Smart Color Choices to Make Seniors Safe at Home.
Updated: Apr 21, 2020
You’ve thought about making changes to the colors in your home or your helping your older adult parent with a refresh. You’ve probably focused on which colors are aesthetically pleasing and may have read an article or watched an HGTV episode to learn about interior design color trends. However, when designing spaces for older adults, it’s a different ballgame. Aesthetics are certainly part of it, but there’s a lot more to consider. Our eyes are aging just like the rest of us and this can impact how we interact in our everyday lives. We’re reminded of this every time we have to pull out our reading glasses to see a menu.
Seeing the world through yellow-colored lenses.
Just like paper yellows with age, so do the lenses of our eyes, affecting the way we see color. It’s like looking at the world through yellow-colored glasses. This makes it more difficult to see the differences between blue, green and violet. Yellow surfaces may also appear to be white.
Colors may seem more dull and it may be more difficult determining depth. That’s why older adults need clearly contrasting colors to differentiate changes in surfaces. One study discovered that 75-year-olds require twice as much contrast as their younger counterparts. By age 90, they can require three times as much contrast.
Pastels, which have been popular in senior housing and health care environments for decades, are actually among the most difficult colors for older adults because of the lack of contrast. All colors of this cool hue can appear grey. Brighter colors on the warm end of the spectrum, like red and gold, are much better for contrast.
Sensitivities for those with dementia.
If you’re creating a space for someone with dementia issues, color choice takes on more significance. For these people, very dark colors, especially black, may be perceived as a hole or missing space. Intensity is also an important consideration. Intense colors create a visual vibration that is unsettling for those with memory issues. Busy patterns and those with high contrast may look like they’re moving or make the individual feel dizzy. Solid colors in softer shades are generally the best option for these folks.

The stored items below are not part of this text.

Simulation summary

At the DFT-r2SCAN level, NiSi3P4 (I-42m, #121) shows an atomic volume of 17.3 Å^3/atom. Experiment gives it a volume of 17.22 Å³/atom (diffraction).
According to DFT-r2SCAN, Y3CCl3 (I4_132, #214) has an atomic volume of 21.5 Å^3/atom.
At the r²SCAN+D4 level, NbS2 (R-3m) shows an atomic volume of 20.2 Å^3/atom.
At the DFT-r2SCAN level, CoNi4Pd4 (I4/mmm, #139) shows an atomic volume of 12.8 Å^3/atom.
At the vdW-DF3-opt2 level, monoclinic TaS3 (P21/m) shows an atomic volume of 18.7 Å^3/atom. Experimentally, it has a volume of 18.56 Å³/atom (diffraction).
At the DFT-r2SCAN level, AcTaO4 (P2_1/c, #14) shows an atomic volume of 15.6 Å^3/atom.
At the DFT-r2SCAN level, LuZnF5 (C2/c, #15) shows an atomic volume of 14.1 Å^3/atom.
At the DFT-r2SCAN level, La3YGa4O12 (R3c, #161) shows an atomic volume of 11.6 Å^3/atom.
According to DFT-r2SCAN, NaY3Se4 (R-3m, #166) has an atomic volume of 24.7 Å^3/atom.
At the DFT-r2SCAN level, Pa2Se (P4/nmm, #129) shows an atomic volume of 24.8 Å^3/atom.
According to DFT-r2SCAN, double perovskite Ca2ScNbO6 has an atomic volume of 12.2 Å^3/atom.
According to DFT-r2SCAN, WIrB4 (P-6m2, #187) has an atomic volume of 9.4 Å^3/atom.
At the DFT-HSE06 level, ZnSnO2 (P2_1/c, #14) shows an atomic volume of 16.9 Å^3/atom.
According to DFT-r2SCAN, YCu3Sc2S6 (Pnma) has an atomic volume of 19.0 Å^3/atom.
According to DFT-r2SCAN, KF (potassium fluoride) (P6_3/mmc, #194) has an atomic volume of 18.8 Å^3/atom. In experiments on KF (Fm-3m), the volume is 19.11 Å³/atom (diffraction).
According to r²SCAN+rVV10, Pb3MgS4 (Pm-3m, #221) has an atomic volume of 24.5 Å^3/atom.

Simulation summary

cubic HgF₂, at 2.5 gigapascals; GLLB-SC; electron band mass: 0.39 m₀
Te-I, (0001)-plane biaxial strain: +1%; WC (remark: doubtful: the gap is so narrow that the bands may be inverted); electron band mass: 0.05 m₀ [experiment: unstrained Te (P3121): electron mass 0.08 m_e]
monoclinic MgCdZn₄O₆ (Cm, monoclinic); vdW-DF2; electron band mass: 0.19 m₀
TiSi2C3 (P3m1), -0.75% biaxial strain in the (0001) plane; DFT-LDA; electron band mass: 1.11 m₀
hexagonal Sc₂GaAlO₆ (P6̄m2, hexagonal), (0001)-plane biaxial strain: -3.6%; GGA-PBEsol; electron band mass: 0.58 m₀
tetragonal ordered Cd₀.₅Zn₀.₅Te (P4̄m2, tetragonal), (001)-plane biaxial strain: -1%; GGA-PBE; electron band mass: 0.06 m₀
BaMgSe2 (R-3m); PBE+D4; electron band mass: 0.41 m₀
tetragonal PbAl₂HfO₆ (P4/mmm, tetragonal), at 6 gigapascals; GGA-PBE; electron band mass: 0.52 m₀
Calculated properties

Formula & Space group & Theory & Result \\
\hline
NbCo4Ru & No. 216 & r²SCAN & shortest Co–Co bond length 2.36 angstrom; NN Co–Ru separation 2.76 angstrom; NN Nb–Co separation 2.76 angstrom \\
Zn(OH)F & No. 62 & r²SCAN & zinc electric field gradient (Vzz) -2.46 ×10²¹ V/m²; η of the EFG at Zn 0.28; magnitude of CQ(Zn) 7.25 MHz; highest pure quadrupole resonance frequency of zinc 2.14 MHz; oxygen electric field gradient (Vzz) 10.4 ×10²¹ V/m²; η of the EFG at O 0.01 \\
Compound & Symmetry & Theory & Volume [Å³/atom] & measured \\
\hline
As3 Cu1 Hf2 & P-4m2, tetragonal & WC & 17.7 & - \\
O1 Zr3 & R-3c, rhombohedral & SG4 & 17.5 & volume 17.83 Å³/atom (diffraction) \\
C1 Ga1 W2 & P63/mmc, hexagonal & hybrid DFT (HSE06) & 13.2 & - \\
NbWTe4 & Cm & rVV10 & 27.2 & - \\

We ran r2SCAN+rVV10 on lead fluorosilicate(102̄) surface in #2 and found that its ionization potential is 9.39 eV.
We ran DFT (r2SCAN) on LaMgTaO₅ in #129 and found that its high-frequency dielectric constant ε∞ is 3.34, its lowest optical phonon frequency at Γ is 91 cm⁻¹, its maximum zone-center phonon frequency with LO-TO splitting is 1022 cm⁻¹, its frequency of the softest polar mode is 146 cm⁻¹ and its birefringence Δn at zero frequency is 0.97.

## rhombohedral BiFeS$_3$ (No. 160), under an applied pressure of 8 GPa
DFT-PBEsol results
remark: doubtful
net magnetic moment μ: 0.30 μB per atom

## orthorhombic InGaAlAs$_3$ (No. 44)
revPBE+D4+SOC results
volume per atom: 24.3 Å³ per atom

## As$_2$Te$_3$, freestanding sheet
GLLB-SC results
m$_e$*: 0.12 m_0

## monoclinic ZrSi$_5$N$_8$ (No. 6)
DFT-PBE results
volume per atom: 11.7 Å³ per atom

## cubic Rb$_2$AgInBr$_6$ (No. 225), biaxial ε$_∥$ = -1.2%, (001) plane
DFT-PBEsol results
volume per atom: 31.5 Å³ per atom

## monoclinic Cs$_2$HfS$_3$ (No. 11)
DFT-PBEsol results
cell parameter a: 8.268 Å
unit-cell edge length b: 3.852 Å
lattice parameter c: 10.81 Å
density ρ: 5.252 g/cm3
average nearest-neighbour interatomic distance: 2.757 Å
lattice parameter β (conventional cell): 97.08 degrees

## tetragonal CoAl$_3$ (No. 123), +2.4% biaxial (001) strain at constant perpendicular cell length
DFT-r2SCAN results
average nearest-neighbour interatomic distance: 2.556 Å
d$_{min}$(Al–first shell): 2.477 Å
largest Al–ligand distance in the first coordination shell: 2.989 Å

## trigonal ScGe$_2$SbTe$_5$ (No. 156)
PBE0 results
remark: doubtful: the k-points may have missed a band edge, or a crossing of bands
computed bandgap energy: 1.26 eV

## CoV2P4O14 (P-1)
PBE+U results
volume per atom: 12.1 Å³ per atom

## tetragonal FeMn$_2$Ni (No. 123)
DFT-r2SCAN results
remark: not the ground state; doubtful: it includes the strain energy of another functional's geometry
formation energy per atom: 0.19 eV per atom

## tetragonal In$_2$AsBi (No. 115)
DFT (LDA) results
formation energy per atom: 0.05 eV per atom

## tetragonal ordered Hf$_2$ZrSi$_{0.5}$Ge$_{0.5}$O$_8$ (No. 115)
rSCAN results
remark: doubtful: it includes the strain energy of another functional's geometry
formation energy per atom: -3.27 eV per atom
First-principles data

* Rb2Sc2F4Br3Cl (I4mm): DFT (PBEsol) ε(0) 7.9
* BaCaSn3O8 (barium calcium tin oxide) (Cm): r2SCAN+rVV10 formation energy -2.35 eV per atom
* ordered Ga0.5Al0.25In0.25As0.75Sb0.25 (Cm), ε_biax = -1% in the (100) plane: HSEsol+SOC volume 24.6 A^3/atom
* Cu4SnTe4 (copper tin telluride) (I-42m): r2SCAN+SOC DOS within ~0.2 eV of EF 0.352 states/eV per atom
* Al3PAs2 (I-4m2), ε_biax = -1% in the (001) plane: SG4 E_strain 1.611 meV per atom, half-trace of the in-plane stress tensor (compression negative) -1.152 GPa
* sodium niobate (NaNbO3) (P4mm): HSE06 hybrid DFT computed Eg 3.11 eV [measured: NaNbO3 (Pbcm): band gap 3.28 eV (approximate)]
* Zr4SiGe (Imma): r2SCAN meta-GGA theoretical density 6.474 g/cm3, average nearest-neighbor distance ⟨dNN⟩ 2.788 Å, lattice parameter along the a axis 5.575 Å, lattice constant b 5.576 Å, c-axis length 15.37 Å, average Si-site bond length (9 nearest neighbors) 2.864 Å
* Tl4CdP4S (R3m), using the CdIn4P4S cell parameters: r2SCAN meta-GGA lowest optical phonon frequency at Γ (imaginary shown as negative) 23.68 cm-1
* Cd-Pt-Al compound Cd3Pt4Al (I4/mmm): optB86b-vdW (remark: doubtful: it includes the strain energy of another functional's geometry) formation energy -0.47 eV per atom
* B2 CuPd, (111) plane strained biaxially by -1.5%, remaining dimensions unchanged: MEAM (force field) (remark: without LO-TO splitting) highest-frequency Γ mode without LO–TO splitting 195 cm-1
* Hf-Pt-Cu compound HfPt2Cu (I4/mmm): DFT (PBEsol) bulk modulus K 223 GPa
* Sc3AsS2Se4 (Cm), uniaxial [010] strain of +2.25%: HSE06+D3(BJ) (remark: without LO-TO splitting) highest-frequency Γ mode without LO–TO splitting 339 cm-1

No matter what color you ultimately decide on, creating contrast between surfaces is the most significant way you can make life easier for an older adult. Paint doors, door frames, and light switch covers to contrast from the wall color. Make sure that the color of tabletops can be easily differentiated from the floor. Clearly differentiated color between the wall, window coverings, floor, and major pieces of furniture will make it much easier for those with vision challenges to navigate in their space and feel safe at home.